Forbes: Is America’s Fossil Fuel Empire Collapsing?

The most ambitious clean energy project in history, Europe’s Green Deal marks the beginning of a new era in clean energy policy. Notwithstanding its challenges, Europe’s plan represents a “broad roadmap” for remaking its entire economy with the aim of creating the first climate-neutral region in the world by 2050. Underwritten by one trillion Euros in investment, the Green Deal calls for establishing the first-ever climate law anchored to the 2050 climate neutrality target. [...]

China is of course the world’s largest manufacturer and distributor of cleantech, but it is also the world’s largest carbon emitter. As the world’s manufacturing hub, China remains the largest producer of solar panels, wind turbines, batteries and electric vehicles, but it is also the top investor in clean energy. In addition to this, China is the world’s leader in renewable energy patents with the U.S., Japan, and Europe lagging behind. Together with China, the EU’s Green Deal could successfully remake the economy of Europe and much of Asia.

The larger significance of a green EU-China partnership is that it would provide the economies of scale and scope that the world desperately needs. Together, China and Europe could make it much cheaper for other regions in Asia, Africa, and Latin America to decarbonize. China is already globally dominant in renewables, electric vehicles (EV), energy storage, rail infrastructure, artificial intelligence (AI), telecommunications, and robotics. Even as the country’s rapidly expanding heft now rivals the United States, its massive capacity for cleantech production could effectively move the world beyond fossil fuels. [...]
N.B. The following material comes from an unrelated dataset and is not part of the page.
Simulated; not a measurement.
{"formula": "Sc6Mg2ON", "space_group": "Fm-3m", "property": "orbital make-up of the electronic states", "method": {"name": "r²SCAN, with Löwdin's projections of the states", "program": "our DFT code", "known_error": "In our tests on 61 crystals, our DFT code and VASP agreed within 0.05 eV on a centre and 1 point on a share nine times in ten, but another choice of orbitals often changes a share by 10 to 60% of itself, and typically moves a centre by 0.1 eV, or by 0.3 for an early metal's d and 0.7 for a metal's p."}, "notes": ["Our DFT code projects the states on free atoms' orbitals, made orthogonal by Löwdin's method, and our own script averages over energy, so counts and shares are approximate.", "A shell's centre is the mean energy of the middle 80% of its filled states, over all its element's atoms, and its marks are the means around their 10% and 90% points. Its count includes its share of the bonds, so a formally empty shell has one too.", "What a shell has below the lowest energy that is counted, as in the 2s bands of N, O and F, is left out, so its count can be short.", "Energies are from the Fermi level, and states are counted down to −12 eV. A shell may have gaps between its marks, so its centre is a mean and needn't be a level. Weight in a distant band can pull a mark far out, and the centre too.", "Densities of states are of both spins, and are converged to about 5%, except beside narrow peaks and in dips. Those at the Fermi level are averaged over about 0.1 eV, so beside a steep edge they take in its tail.", "The rest of the states lies in shells that aren't named, such as most elements' outer s, or in no orbital, as between the atoms. Most metals' empty p shells aren't projected on, so their neighbours' counts and shares take in part of that weight.", "The d shell of Sc is wide enough to take in part of the neighbours' states, so its weight in the filled states and at the Fermi level can be too high."], "structure": {"cell": {"a": 8.994}, "sites": [["Sc", "24e", 0.2523, 0, 0], ["Mg", "8c", 0.25, 0.25, 0.25], ["O", "4a", 0, 0, 0], ["N", "4b", 0.5, 0.5, 0.5]], "relaxed_in": "r²SCAN", "starting_structure": "a calculated one from the Alexandria database"}, "values": {"filled_shells": {"Sc 3d": {"electrons_per_atom": 1.9, "centre_eV": -1.41, "lower_mark_eV": -5.0, "upper_mark_eV": -0.3}, "O 2p": {"electrons_per_atom": 5.0, "centre_eV": -6.55, "lower_mark_eV": -6.7, "upper_mark_eV": -5.3}, "N 2p": {"electrons_per_atom": 4.3, "centre_eV": -4.42, "lower_mark_eV": -5.0, "upper_mark_eV": -3.6}}, "states_at_the_fermi_level_per_eV_per_atom": 0.39, "mean_states_per_eV_per_atom_in_ranges_from_the_fermi_level": {"−1.5 to 0 eV": 0.71, "−0.3 to 0 eV": 0.49, "0 to 0.3 eV": 0.5, "0 to 1.5 eV": 0.83}, "shares_at_the_fermi_level_percent": {"Sc 3d": 96, "the rest": 4}, "states_at_the_fermi_level_per_eV_per_atom_of_its_element": {"Sc 3d": 0.62, "O 2p": 0.01, "N 2p": 0.012}}, "ground_state": {"method": "r²SCAN", "program": "our DFT code", "energy_above_hull_meV_per_atom": 0, "magnetic_order": "none"}, "notes_on_the_results": {"notes": ["Within 1.5 eV of the Fermi level the density of states, per eV and atom and averaged over about 0.1 eV, is highest (1.80) at +1.45 eV. Within 1.5 eV of the Fermi level it is lowest (0.34) at −0.10 eV."]}, "run_times": {"this_property": ["Our DFT code, r²SCAN single point with density of states (10 atoms, 7×7×7 k-mesh, 13×13×13 k-mesh for the density of states): 22 s on 4 vCPUs (AMD EPYC)."]}}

At home, the United States faces the real possibility of social and political implosion. Its market-led society has given birth to a kind of corporate feudalism that has effectively nullified its democracy. As Jeffrey Sachs points out, each U.S. election cycle now costs $8 billion or more, and is routinely subverted by billionaires, Big Oil, the military-industrial complex, and the private health-care lobby. To put this in perspective, the richest four hundred Americans now have more wealth than 185 million of their fellow citizens.